**Task instructions**:
Which lines in the records below mention the word "r²SCAN"? Copy each one out.
*** Task inputs ***
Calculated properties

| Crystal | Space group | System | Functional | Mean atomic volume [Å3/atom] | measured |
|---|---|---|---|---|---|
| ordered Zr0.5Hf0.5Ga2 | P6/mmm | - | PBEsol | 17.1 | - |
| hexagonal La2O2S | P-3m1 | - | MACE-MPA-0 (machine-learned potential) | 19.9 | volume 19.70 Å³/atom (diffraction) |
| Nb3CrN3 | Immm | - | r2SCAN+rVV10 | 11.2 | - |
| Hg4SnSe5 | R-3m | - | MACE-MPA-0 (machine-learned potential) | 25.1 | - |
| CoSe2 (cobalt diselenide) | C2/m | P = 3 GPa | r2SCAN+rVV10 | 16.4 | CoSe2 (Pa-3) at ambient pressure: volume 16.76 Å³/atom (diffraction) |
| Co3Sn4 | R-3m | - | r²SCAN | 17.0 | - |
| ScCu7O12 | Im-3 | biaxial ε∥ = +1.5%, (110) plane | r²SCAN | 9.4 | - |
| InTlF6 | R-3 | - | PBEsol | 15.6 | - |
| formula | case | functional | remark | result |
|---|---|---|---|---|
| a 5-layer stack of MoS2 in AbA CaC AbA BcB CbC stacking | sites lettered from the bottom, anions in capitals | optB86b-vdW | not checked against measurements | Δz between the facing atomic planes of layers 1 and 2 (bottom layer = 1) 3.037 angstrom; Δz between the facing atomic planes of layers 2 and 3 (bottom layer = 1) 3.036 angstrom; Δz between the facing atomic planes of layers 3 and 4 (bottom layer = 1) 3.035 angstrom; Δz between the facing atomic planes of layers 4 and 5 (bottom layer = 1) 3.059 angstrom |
*** End of Task inputs ***
**Answer for this exercise**:
| Co3Sn4 | R-3m | - | r²SCAN | 17.0 | - |
| ScCu7O12 | Im-3 | biaxial ε∥ = +1.5%, (110) plane | r²SCAN | 9.4 | - |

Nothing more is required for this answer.